- Text under study -
Time was, when the woman kept her children about her knees till adult years

were reached. Hers was the training and influence which shaped them. From



the moment when the infant first lay on her breast, till her daughters left

her for marriage and her sons went to take share in man's labour, they were



continually under the mother's influence. Today, so complex have become

even the technical and simpler branches of education, so mighty and



inexorable are the demands which modern civilisation makes for specialised

instruction and training for all individuals who are to survive and retain



their usefulness under modern conditions, that, from the earliest years of

its life, the child is of necessity largely removed from the hands of the



mother, and placed in those of the specialised instructor. Among the

wealthier classes, scarcely is the infant born when it passes into the



hands of the trained nurse, and from hers on into the hands of the

qualified teacher; till, at nine or ten, the son in certain countries often



leaves his home for ever for the public school, to pass on to the college

and university; while the daughter, in the hands of trained instructors and



dependents, owes in the majority of cases hardly more of her education or

formation to maternal toil. While even among our poorer classes, the



infant school, and the public school; and later on the necessity for manual

training, takes the son and often the daughter as completely, and always



increasingly as civilisation advances, from the mother's control. So

marked has this change in woman's ancient field of labour become, that a



woman of almost any class may have borne many children and yet in early

middle age be found sitting alone in an empty house, all her offspring gone



from her to receive training and instruction at the hands of others. The

ancient statement that the training and education of her offspring is



exclusively the duty of the mother, however true it may have been with

regard to a remote past, has become an absolute misstatement; and the woman



who should at the present day insist on entirely educating her own

offspring would, in nine cases out of ten, inflict an irreparable injury on



them, because she is incompetent.

But, if possible, yet more deeply and radically have the changes of modern



civilisation touched our ancient field of labour in another direction--in

that very portion of the field of human labour which is peculiarly and



organically ours, and which can never be wholly taken from us. Here the

shrinkage has been larger than in any other direction, and touches us as



women more vitally.

- What to do -
Answer these from the passage on mothers and the training of children:
1. Until what point in their lives were daughters and sons continually under the mother's influence in the past?
2. Among the wealthier classes, into whose hands does the infant pass when scarcely born?
3. At what age does the son in certain countries often leave his home for ever for the public school?

- Data provided -
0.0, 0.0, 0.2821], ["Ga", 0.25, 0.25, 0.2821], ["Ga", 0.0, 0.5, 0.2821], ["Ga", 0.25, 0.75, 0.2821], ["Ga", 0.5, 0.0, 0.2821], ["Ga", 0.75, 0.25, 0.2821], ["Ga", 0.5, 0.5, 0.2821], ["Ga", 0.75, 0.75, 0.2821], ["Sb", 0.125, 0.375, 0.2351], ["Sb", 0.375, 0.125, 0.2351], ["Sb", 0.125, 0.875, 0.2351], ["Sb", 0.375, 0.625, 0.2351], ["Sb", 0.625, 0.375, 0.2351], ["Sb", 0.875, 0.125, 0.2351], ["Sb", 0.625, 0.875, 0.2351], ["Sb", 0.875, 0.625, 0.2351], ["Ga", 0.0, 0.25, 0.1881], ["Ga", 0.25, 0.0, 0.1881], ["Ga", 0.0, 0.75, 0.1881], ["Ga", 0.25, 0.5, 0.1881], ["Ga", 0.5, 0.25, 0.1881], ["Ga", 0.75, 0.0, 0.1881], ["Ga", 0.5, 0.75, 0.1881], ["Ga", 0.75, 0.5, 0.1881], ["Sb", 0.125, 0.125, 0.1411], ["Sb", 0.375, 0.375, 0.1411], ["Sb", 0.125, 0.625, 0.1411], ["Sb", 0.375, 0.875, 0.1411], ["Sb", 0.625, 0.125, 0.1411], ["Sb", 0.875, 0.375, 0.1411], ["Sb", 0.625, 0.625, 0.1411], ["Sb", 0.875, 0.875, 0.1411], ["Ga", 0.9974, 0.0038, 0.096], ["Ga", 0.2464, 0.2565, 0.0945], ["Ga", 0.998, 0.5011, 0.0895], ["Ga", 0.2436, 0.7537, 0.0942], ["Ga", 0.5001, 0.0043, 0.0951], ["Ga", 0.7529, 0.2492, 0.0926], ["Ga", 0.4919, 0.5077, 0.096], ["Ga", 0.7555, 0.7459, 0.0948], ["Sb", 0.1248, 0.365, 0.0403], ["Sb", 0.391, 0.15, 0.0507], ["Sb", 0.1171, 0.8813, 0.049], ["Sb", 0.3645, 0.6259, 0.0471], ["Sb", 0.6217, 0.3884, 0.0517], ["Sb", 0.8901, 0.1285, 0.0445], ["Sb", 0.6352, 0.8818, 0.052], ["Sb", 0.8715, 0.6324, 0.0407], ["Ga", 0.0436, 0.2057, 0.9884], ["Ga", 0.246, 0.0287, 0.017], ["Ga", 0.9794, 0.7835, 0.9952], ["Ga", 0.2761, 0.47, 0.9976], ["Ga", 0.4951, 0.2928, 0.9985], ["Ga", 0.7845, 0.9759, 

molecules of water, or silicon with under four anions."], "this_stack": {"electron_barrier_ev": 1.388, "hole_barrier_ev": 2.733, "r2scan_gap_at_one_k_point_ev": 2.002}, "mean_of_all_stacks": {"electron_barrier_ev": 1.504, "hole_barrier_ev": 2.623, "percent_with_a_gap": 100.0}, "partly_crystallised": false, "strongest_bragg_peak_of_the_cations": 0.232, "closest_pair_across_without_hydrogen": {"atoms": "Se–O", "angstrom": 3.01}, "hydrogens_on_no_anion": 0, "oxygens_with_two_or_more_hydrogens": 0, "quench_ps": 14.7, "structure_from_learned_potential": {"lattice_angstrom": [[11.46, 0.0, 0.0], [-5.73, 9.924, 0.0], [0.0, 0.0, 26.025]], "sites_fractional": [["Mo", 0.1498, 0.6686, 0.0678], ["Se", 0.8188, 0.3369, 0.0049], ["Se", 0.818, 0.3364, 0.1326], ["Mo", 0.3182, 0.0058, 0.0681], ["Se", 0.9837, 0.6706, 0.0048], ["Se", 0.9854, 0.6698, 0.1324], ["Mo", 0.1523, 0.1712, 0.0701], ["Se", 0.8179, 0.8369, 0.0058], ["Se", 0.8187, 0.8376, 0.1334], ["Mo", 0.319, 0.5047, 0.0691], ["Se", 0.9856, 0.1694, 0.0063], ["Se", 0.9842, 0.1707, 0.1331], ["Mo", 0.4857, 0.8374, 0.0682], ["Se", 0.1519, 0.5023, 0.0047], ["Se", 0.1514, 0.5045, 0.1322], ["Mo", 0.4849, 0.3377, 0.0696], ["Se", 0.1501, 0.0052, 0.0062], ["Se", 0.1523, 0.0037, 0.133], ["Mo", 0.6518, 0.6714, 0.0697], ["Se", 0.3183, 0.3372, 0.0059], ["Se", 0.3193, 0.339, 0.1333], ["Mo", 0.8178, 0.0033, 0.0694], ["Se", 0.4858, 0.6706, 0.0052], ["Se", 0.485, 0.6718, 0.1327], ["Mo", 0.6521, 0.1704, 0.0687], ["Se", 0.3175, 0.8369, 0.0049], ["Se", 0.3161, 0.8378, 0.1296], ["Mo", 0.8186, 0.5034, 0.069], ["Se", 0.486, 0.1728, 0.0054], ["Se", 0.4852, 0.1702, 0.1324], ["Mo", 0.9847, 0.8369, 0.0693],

- Output for this task -
1. Daughters until they left her for marriage, and sons until they went to take share in man's labour.
2. The hands of the trained nurse.
3. At nine or ten.